With less than eight hours to go before WPRI releases the results of our exclusive 4th District poll, it’s becoming ever clearer how seriously U.S. Rep. Barney Frank is taking the challenge from his Republican opponent Sean Bielat.
Frank’s campaign war chest shrank by 40% in the first two weeks of October, according to his latest campaign finance report, which had to be filed by the end of today. The 14-term Democrat’s cash on hand dropped from about $1.1 million on Sept. 30 to $649,560 on Oct. 13.
The Bielat campaign hasn’t filed its latest financial report as of this writing. The Republican had $364,664 on hand as of Sept. 30. I’ll update when I get his numbers.
As for Frank, he spent $700,000 and raised $268,604 during the first half of this month. All told, he has shelled out $2.7 million during this election cycle to hold onto the seat he first won the year Ronald Reagan was elected president. This also helps explain why Frank said yesterday he is loaning his campaign $200,000.
For my Rhode Island readers, neither of the 1st District candidates – Democrat David Cicilline and Republican John Loughlin – has filed his campaign finance report as of now. These will be the last spending snapshots we get for federal candidates before voters go to the polls on Nov. 2.
(image credit: White House/Pete Souza)
U.S. Rep. Barney Frank, the pugnacious Democrat who’s represented Massachusetts’ 4th Congressional District for three decades now, is in the midst of his toughest re-election fight in years against Republican Sean Bielat, a newcomer and former Marine from Brookline.

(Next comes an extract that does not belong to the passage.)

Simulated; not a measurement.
{"formula": "CsRbAu2O2", "space_group": "Amm2", "property": "spin–orbit splittings at the band edges", "method": {"name": "r²SCAN with spin–orbit coupling", "program": "dft", "known_error": "In our tests on 11 semiconductors with no atom heavier than tellurium, r²SCAN's split-off energies were typically 5% under the measured ones (in Carrier and Wei, arXiv:cond-mat/0403409), while its gaps are usually too narrow, and its spin splittings have had only one test against measurement (Sakano et al., arXiv:1205.3005)."}, "notes": ["The bands, and so the gap, were made self-consistent with spin–orbit coupling, with no atom moved.", "Coordinates of k are in the reciprocal axes of the conventional cell.", "The remaining notes are on the crystal's structure and ground state.", "In our tests on compounds of Rh, Ir, Pd, Pt or Au with oxygen or a halogen, the gap in r²SCAN+rVV10 was typically 30 to 50% narrower than HSE06's, which may itself be too wide."], "caution": "The crystal's structure or ground state is in some doubt; see the notes after the results.", "values": {"r²SCAN_gap_without_the_coupling_eV": 1.69, "r²SCAN_gap_with_the_coupling_eV": 1.64, "valence_top_at": "Γ", "conduction_bottom_at": "near k = (0, 0.4, 0)", "valence_spin_splitting_meV": 0, "valence_spin_splitting_coefficient_α_eV_Å": 0.15, "conduction_spin_splitting_meV": 26}, "structure": {"cell": {"a": 5.777, "b": 5.691, "c": 10.234}, "sites": [["Cs", "2a", 0, 0, 0], ["Rb", "2b", 0.5, 0, 0.3756], ["Au", "4c", 0.2509, 0, 0.6865], ["O", "2a", 0, 0, 0.5489], ["O", "2b", 0.5, 0, 0.8253]], "relaxed_in": "r²SCAN+rVV10", "starting_structure": "a calculated one from the Open Quantum Materials Database"}, "ground_state": {"method": "r²SCAN+rVV10", "program": "dft", "energy_above_hull_meV_per_atom": 72, "magnetic_order": "none"}, "notes_on_the_results": {"notes": ["Without the coupling, neither edge is a threefold level that lies clear of the other bands, so no split-off energy is given.", "Spins at the valence edge: the band's two branches lie within 1 meV of each other. Near Γ they part by 2αk, with a linear coefficient α of 0.15 eV Å along [1 0 0] and next to nothing across it. The spins keep mostly to one axis, along [0 1 0]. Their component along it makes up 98% of their squared length, with each direction of k weighted by its splitting squared. Rashba's pattern makes up 63% of the spins' squared length, with the same weights.", "Spins at the conduction edge: the band's two branches lie 26 meV apart, with their spins along [1 0 0]. The edge is a valley away from the k-points at which time reversal makes them meet, so it has no linear coefficient. Of such points the band comes nearest to the edge at the zone-boundary point k = (0, 0.5, 0.5), 113 meV higher, near which its branches part by 2αk, with α of 0.11 eV Å roughly along [0 2 −3], 0.05 along [1 0 0], and next to nothing at right angles to both.", "The remaining notes are on the crystal's structure and ground state.", "The crystal's relaxation moved far from the starting structure."]}, "run_times": {"this_property": ["r²SCAN single point, 2 runs (6 atoms): 8 s (240 k-points) and 11 s (72 k-points) on 4 vCPUs.", "r²SCAN single point with band energies, 2 runs (6 atoms, 72 k-points): 10 s (bands at 76 k-points) and 17 s (bands at 19 k-points) on 4 vCPUs.", "r²SCAN+SOC single point with band energies (6 atoms, 72 k-points, with a search for the band edges over many further k-points): 30 s on 16 vCPUs (Intel Xeon).", "Together these used 11 vCPU-minutes."]}}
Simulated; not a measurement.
{"formula": "CuRhO2", "space_group": "R-3m", "property": "point defect", "of": {"defect": "Dy on Cu's site"}, "method": {"name": "HSE06 supercell at one k-point, with the atoms held where r²SCAN left them after a search in PBEsol, and corrected for its size, with the 4f electrons of Dy held in the core, as many as Dy³⁺ has", "program": "VASP 6.6.1, with our DFT code for the band gap and the permittivities, and pydefect 0.10.1 for the correction", "known_error": "This sort of defect wasn't checked systematically, but donors' levels deeper than 0.1 eV were 0.3 eV from measured ones on average, and anion vacancies' 0.5 eV; any level at which the 4f shell of Dy gains or loses an electron is missing, and so is any charge that needs one."}, "notes": ["Charges from +2 to 0 were calculated, in a supercell of 72 atoms whose images lie 9.6 Å apart. There, at one mean-value k-point, away from Γ, VASP relaxed seven defect structures with PBEsol, and then, with r²SCAN, the best at each charge that the defect held. A relaxation stops, often at its first step in the second functional, once it is predicted to gain under 4 meV more in the first or 8 meV in the second, and that gain is counted. One that runs out of steps may have up to 50 meV left. The size correction (after Kumagai and Oba) uses a static permittivity of 9.2 to 12.3 by axis.", "Only the nearest neighbours are listed, so longer bonds may be left out.", "A shallow level's depth isn't the hybrid's own, since the model takes its mass and permittivity from the study in r²SCAN.", "The remaining notes are on the crystal's structure and ground state.", "r²SCAN puts Cu's and Ag's filled d levels too high, so such a compound's gap is typically 0.8 to 1.5 eV too narrow, and can close."], "caution": "Some of these results are doubtful; see the notes after them.", "structure": {"cell": {"a": 3.085, "c": 17.024}, "sites": [["Cu", "3a", 0, 0, 0], ["Rh", "3b", 0, 0, 0.5], ["O", "6c", 0, 0, 0.1072]], "relaxed_in": "r²SCAN", "starting_structure": "a measured one from the Crystallography Open Database"}, "values": {"host_band_gap_eV": 2.25, "stable_charges": [2, 1, 0], "further_charges_may_be_stable": true, "transition_levels": [{"charges": "+2/+1", "above_valence_band_eV": 2.0, "below_conduction_band_eV": 0.25, "kind": "shallow donor"}, {"charges": "+1/0", "above_valence_band_eV": 2.19, "below_conduction_band_eV": 0.06, "kind": "shallow donor"}]}, "ground_state": {"method": "r²SCAN", "program": "our DFT code", "energy_above_hull_meV_per_atom": 0, "magnetic_order": "none"}, "notes_on_the_results": {"notes": ["VASP then ran HSE06 on two of the defect's structures and on the perfect cell, with the atoms held. Those are the states that were stable in r²SCAN or might become so, and the hybrid hasn't tested any other charge. The valence-band top is the perfect cell's highest level, moved by r²SCAN's step from its k-point to the true top, and the gap of 2.3 eV is HSE06's by our DFT code.", "As the Fermi level rises through the gap, the defect's charge goes from +2 to +1, then 0. (+2/+1) is shallow: no deeper state of its electron was found, and a hydrogen-like model with a calculated band mass of 0.57 free-electron masses binds it by roughly 0.25 eV. (+1/0) is shallow: no deeper state of its electron was found, and a hydrogen-like model with a calculated band mass of 0.57 free-electron masses binds it by roughly 0.062 eV. No negative state was found to be stable in the gap.", "Counting from the valence-band top, the study from r²SCAN's energies, in the same gap, has (+2/+1) shallow, about 0.25 eV from the conduction-band bottom by a hydrogen-like model; (+1/0) shallow, about 0.062 eV from the conduction-band bottom by a hydrogen-like model.", "At a charge of +2, it has 2 O at 2.10 to 2.14 Å, where Cu had 2 O at 1.83 Å, and lies 1.1 Å off the site.", "In HSE06 some of the charge is in a band at a charge of +1, so that state is left out.", "The 4f electrons of Dy are held in the core, so any band edge, level or trapping that they would bring is left out. This method can miss carriers that trap themselves on low-spin Co in its oxides, so it may miss one on Rh here, and a shallow level may in truth be deep. No run was made at a negative charge, since the search stops where PBEsol shows no level of the defect's own for more electrons, so such a state isn't ruled out.", "These further numbers aren't settled. A state at a charge of +1 isn't counted, since some of the charge is in a band. If it is counted, then by HSE06's own states, at +2 and +1, (+2/+1) lies 0.41 eV below the conduction-band bottom. The energy of so spread an electron depends on the cell. At its one k-point, the perfect crystal's lowest empty level lies 0.29 eV above the conduction-band bottom, and the electron gains up to 0.16 eV by exchange with itself."]}, "run_times": {"this_property": ["Our DFT code, r²SCAN single point (4 atoms, 256 k-points): 4 s on 4 vCPUs (AMD EPYC).", "Our DFT code, HSE06 single point with band energies (4 atoms, 432 k-points, bands at 4 k-points): 44 s on 16 vCPUs (AMD EPYC).", "Our DFT code, r²SCAN single point with band energies (4 atoms, 400 k-points, bands at 4 k-points): 6 s on 4 vCPUs (AMD EPYC).", "Our DFT code, r²SCAN DFPT Γ-point phonons, permittivity and Born charges with their ground state (4 atoms, 500 k-points, further k-points of its own for the field's response): 29 s on 4 vCPUs (Intel Xeon Platinum 8488C).", "pydefect, finite-size charge corrections, 8 runs: 2 to 3 s each on 4 vCPUs (AMD EPYC), summing to 17 s.", "Its runs, timed or not, include those on the perfect crystal, and the semilocal search for the defect's structures."]}}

As I mentioned earlier this month, I’m still skeptical about whether Frank will actually go down to defeat – but anything’s possible in 2010, and Frank is taking few chances.
Part of the reason for my skepticism is because we haven’t had any independent polling done on this race – all the gauges of voter sentiment have come from inside the two campaigns, which are not exactly unbiased sources.
Well, that’s about to change.
Tomorrow at 6 p.m., WPRI 12 will release the results of an exclusive survey of 400 likely voters in the 4th District conducted last weekend by our pollster, Joe Fleming. It’s the only independent poll anybody has done in a race that’s getting national attention, and it will give us a clear read on whether Bielat really stands a chance against Frank. We’ll reveal the results simultaneously on TV and online.
We also want to bring both Frank and Bielat into our studios for a televised debate focused on issues of concern to residents of Bristol County, Mass. The 4th District includes 12 communities there, including New Bedford and Taunton, plus part of Fall River. As a Bristol County native myself, I know how ignored the region often feels – when I lived there it seemed like the Boston stations only covered us when somebody got shot, and the Rhode Island stations have to cover a lot of ground across two states.
With that in mind, WPRI GM Jay Howell offered to air a Frank-Bielat debate – specifically for Bristol County voters – in prime time. “Voters in Fall River, New Bedford, Taunton and other area communities deserve the opportunity to watch a televised debate that’s focused on the issues critical to Bristol County,” he said in a statement. “That’s why we’ve been committed to organizing debates in all of the key races this November. There’s still time to make this debate happen, and we are hopeful that Congressman Frank will reconsider his decision and agree to debate Mr. Bielat.”
Originally, both campaigns agreed in principle to come for a debate – but then Frank’s campaign changed its mind, citing scheduling issues. I’m still holding out hope that we’ll make it happen, and I’ll keep you posted. In the meantime, you can look forward to getting the poll results tomorrow at 6 and finding out once and for all where things stand in the 4th District.